**What this task involves**:
According to the court opinion on the killing of William H. Reinking, of what offense was the defendant Avilla convicted?

**Reading passage**:
=== Begin Enclosure ===

U. S. Webb, Attorney-General, and John H. Riordan, Deputy Attorney-General, for Respondent.

NOURSE, J.-Defendants were jointly tried on an information charging them with the murder of one William H. Reinking. The defendant Alexander was convicted of manslaughter and the defendant Avilla was convicted of murder in the second degree. Both defendants have appealed from the respective judgments following the verdicts and from the orders danying their motions for a new trial. Prior to the submission of the appeals the defendant Alexander filed a dismissal of his appeal and consideration, therefore, is given only to the appeal of the defendant Avilla.

The facts of the case are that while the two defendants were loitering upon the streets of Oakland with a number of other companions on the evening of July 5, 1922, deceased was peaceably walking along one of the main streets of that city. As he passed these defendants and their companions the defendant Avilla hit him in the leg with a rock or clod of dirt without any provocation. The deceased paid no attention to the incident, but continued on his way, and after he had gone some distance the defendant Avilla said to defendant Alexander: "Come on, Mowie, and let's get that guy,” calling the defendant Alexander by his nick. name. Thereupon the two defendants started after the deceased, who was then about two blocks down the street. When they arrived within a short distance of the deceased the defendant Avilla took off his coat and threw it to another one of his companions and the two defendants then crossed the street and, running part of the way, caught up with the deceased. The defendant Avilla grabbed the deceased and held him by his right hand and said to him: “You are one of these wise guys from Alameda that hit me before.The deceased replied: "No, you are badly mistaken,” and smiled. He attempted to break away from the defendant Avilla and thereupon that defendant struck the deceased in the face, knocking him down. As the deceased fell the back of his head struck upon the hard pavement of the street, causing a basal fracture of the skull. Deccased never regained consciousness, but died a short time thereafter. It appears that the deceased was a young man of frail build; that throughout the occurrence he kept his left hand in his pocket, and that he made no resistance and no threats of any kind against either of the defendants. In fact, it appears without conflict that the attack was wholly without provocation and that it was deliberate and inexcusable.

[1] On behalf of the appellant Avilla it is argued that he should have been certified to the juvenile court upon the claim that he was under the age of eighteen years. However, the only evidence offered by this appellant to prove that he was under the age of eighteen years was so uncertain and unsatisfactory that the trial court did not abuse its discretion in accepting the conflicting evidence upon the same subject matter.

=== End Enclosure ===

**Dataset**:

=== Begin Enclosure ===

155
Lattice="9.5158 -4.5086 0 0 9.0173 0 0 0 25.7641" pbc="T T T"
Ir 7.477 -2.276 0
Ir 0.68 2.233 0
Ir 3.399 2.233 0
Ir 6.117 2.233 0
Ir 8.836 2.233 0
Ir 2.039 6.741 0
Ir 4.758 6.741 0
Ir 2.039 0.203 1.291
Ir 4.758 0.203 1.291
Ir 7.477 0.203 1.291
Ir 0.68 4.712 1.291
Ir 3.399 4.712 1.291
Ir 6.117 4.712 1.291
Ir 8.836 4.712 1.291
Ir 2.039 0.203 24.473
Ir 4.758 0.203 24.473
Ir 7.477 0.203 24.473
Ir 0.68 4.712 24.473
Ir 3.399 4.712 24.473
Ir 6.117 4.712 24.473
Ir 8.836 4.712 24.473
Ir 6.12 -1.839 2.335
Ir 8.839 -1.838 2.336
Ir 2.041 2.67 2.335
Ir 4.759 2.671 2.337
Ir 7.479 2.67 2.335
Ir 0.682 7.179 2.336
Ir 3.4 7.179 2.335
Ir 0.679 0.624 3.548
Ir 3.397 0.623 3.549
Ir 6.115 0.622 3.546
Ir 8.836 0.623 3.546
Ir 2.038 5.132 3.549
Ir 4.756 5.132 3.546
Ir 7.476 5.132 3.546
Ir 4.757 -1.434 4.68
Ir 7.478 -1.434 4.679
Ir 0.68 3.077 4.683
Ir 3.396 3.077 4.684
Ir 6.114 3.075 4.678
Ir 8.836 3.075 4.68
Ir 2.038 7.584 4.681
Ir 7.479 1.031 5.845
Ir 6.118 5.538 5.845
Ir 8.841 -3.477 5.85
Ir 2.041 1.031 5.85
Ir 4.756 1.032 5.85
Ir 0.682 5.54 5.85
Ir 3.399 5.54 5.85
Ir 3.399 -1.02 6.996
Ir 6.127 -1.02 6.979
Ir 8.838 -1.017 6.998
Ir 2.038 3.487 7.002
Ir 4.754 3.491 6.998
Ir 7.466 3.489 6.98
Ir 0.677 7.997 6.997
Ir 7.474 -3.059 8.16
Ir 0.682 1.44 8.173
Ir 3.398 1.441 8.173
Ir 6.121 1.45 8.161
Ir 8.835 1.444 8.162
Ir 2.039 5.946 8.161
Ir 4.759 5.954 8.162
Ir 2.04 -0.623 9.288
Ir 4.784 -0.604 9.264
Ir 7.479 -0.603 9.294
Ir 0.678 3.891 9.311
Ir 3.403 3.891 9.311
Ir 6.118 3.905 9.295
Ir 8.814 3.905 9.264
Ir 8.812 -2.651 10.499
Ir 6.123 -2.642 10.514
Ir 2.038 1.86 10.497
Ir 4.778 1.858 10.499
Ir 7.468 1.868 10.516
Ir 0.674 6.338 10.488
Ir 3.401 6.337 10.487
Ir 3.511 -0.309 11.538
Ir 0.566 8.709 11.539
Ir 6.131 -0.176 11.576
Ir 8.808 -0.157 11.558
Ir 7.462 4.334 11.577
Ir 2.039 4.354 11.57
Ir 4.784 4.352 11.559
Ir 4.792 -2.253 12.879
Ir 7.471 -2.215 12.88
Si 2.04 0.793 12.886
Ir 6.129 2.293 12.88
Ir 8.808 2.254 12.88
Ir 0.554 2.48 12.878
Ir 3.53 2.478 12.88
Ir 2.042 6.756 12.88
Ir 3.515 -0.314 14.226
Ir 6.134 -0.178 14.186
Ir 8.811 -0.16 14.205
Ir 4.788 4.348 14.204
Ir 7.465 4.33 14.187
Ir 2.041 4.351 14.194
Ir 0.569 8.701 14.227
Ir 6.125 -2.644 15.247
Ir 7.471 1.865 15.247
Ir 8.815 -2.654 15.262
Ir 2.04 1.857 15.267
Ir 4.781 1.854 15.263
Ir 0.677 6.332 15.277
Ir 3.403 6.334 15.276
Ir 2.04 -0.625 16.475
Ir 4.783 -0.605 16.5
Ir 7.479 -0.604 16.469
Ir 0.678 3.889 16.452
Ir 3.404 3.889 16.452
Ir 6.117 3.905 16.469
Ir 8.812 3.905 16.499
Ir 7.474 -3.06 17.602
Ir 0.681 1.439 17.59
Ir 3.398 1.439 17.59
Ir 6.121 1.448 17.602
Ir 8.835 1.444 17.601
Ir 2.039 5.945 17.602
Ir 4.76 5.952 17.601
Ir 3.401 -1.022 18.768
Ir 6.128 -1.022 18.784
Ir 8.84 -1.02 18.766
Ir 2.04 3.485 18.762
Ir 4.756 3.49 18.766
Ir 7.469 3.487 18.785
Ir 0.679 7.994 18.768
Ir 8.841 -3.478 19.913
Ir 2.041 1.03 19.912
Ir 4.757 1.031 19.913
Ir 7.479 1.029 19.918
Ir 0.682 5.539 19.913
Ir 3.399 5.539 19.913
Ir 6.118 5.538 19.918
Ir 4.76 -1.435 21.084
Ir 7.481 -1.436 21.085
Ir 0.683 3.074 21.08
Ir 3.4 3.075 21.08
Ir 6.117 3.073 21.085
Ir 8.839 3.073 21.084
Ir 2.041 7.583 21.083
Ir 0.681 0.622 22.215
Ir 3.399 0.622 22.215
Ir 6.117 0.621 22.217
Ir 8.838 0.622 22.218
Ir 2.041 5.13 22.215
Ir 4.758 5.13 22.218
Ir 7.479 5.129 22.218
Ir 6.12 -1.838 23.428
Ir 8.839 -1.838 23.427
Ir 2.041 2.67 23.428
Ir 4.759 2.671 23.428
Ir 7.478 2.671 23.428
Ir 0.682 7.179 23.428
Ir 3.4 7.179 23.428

=== End Enclosure ===
=== Begin Enclosure ===

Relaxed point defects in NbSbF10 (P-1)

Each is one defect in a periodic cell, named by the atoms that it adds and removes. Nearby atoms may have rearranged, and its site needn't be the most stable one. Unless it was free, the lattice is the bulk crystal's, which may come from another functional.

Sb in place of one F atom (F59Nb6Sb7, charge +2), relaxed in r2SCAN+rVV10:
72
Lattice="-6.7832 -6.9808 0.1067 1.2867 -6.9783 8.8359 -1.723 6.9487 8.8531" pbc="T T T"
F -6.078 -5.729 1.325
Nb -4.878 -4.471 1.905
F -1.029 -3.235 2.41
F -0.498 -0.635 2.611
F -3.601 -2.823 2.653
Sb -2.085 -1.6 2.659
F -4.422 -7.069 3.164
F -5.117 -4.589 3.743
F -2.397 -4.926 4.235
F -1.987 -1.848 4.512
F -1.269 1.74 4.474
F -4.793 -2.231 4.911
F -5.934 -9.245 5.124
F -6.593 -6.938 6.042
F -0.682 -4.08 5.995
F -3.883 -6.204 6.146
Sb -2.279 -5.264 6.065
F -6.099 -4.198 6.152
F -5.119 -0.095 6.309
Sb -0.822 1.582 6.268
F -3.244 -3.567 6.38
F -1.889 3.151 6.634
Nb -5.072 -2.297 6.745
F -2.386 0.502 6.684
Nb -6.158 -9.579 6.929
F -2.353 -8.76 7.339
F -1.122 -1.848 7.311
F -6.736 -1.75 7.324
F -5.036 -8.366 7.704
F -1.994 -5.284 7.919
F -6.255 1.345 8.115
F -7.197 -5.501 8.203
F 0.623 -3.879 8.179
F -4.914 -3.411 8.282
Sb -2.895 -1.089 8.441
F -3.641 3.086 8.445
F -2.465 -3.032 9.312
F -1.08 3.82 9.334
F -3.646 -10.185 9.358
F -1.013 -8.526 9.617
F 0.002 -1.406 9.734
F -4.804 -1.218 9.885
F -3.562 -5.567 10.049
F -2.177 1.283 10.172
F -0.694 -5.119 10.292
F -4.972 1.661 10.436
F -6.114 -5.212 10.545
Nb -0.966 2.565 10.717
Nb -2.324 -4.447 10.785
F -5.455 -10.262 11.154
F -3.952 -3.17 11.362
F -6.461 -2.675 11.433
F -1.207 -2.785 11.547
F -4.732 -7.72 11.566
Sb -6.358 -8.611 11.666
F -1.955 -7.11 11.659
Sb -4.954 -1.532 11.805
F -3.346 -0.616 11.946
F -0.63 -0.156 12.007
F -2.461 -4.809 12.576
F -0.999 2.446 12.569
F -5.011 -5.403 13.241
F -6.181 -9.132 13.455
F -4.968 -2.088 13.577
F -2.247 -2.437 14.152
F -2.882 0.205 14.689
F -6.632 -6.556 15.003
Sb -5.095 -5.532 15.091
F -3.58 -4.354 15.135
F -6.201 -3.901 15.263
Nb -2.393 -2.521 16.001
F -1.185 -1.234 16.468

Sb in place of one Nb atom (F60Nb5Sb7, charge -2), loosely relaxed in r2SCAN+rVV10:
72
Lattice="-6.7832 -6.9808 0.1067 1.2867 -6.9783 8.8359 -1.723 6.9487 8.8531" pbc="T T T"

=== End Enclosure ===
=== Begin Enclosure ===

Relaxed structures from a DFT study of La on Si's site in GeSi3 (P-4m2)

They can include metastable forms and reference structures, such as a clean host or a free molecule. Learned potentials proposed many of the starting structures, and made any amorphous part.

=== End Enclosure ===

**Task response**:
Murder in the second degree.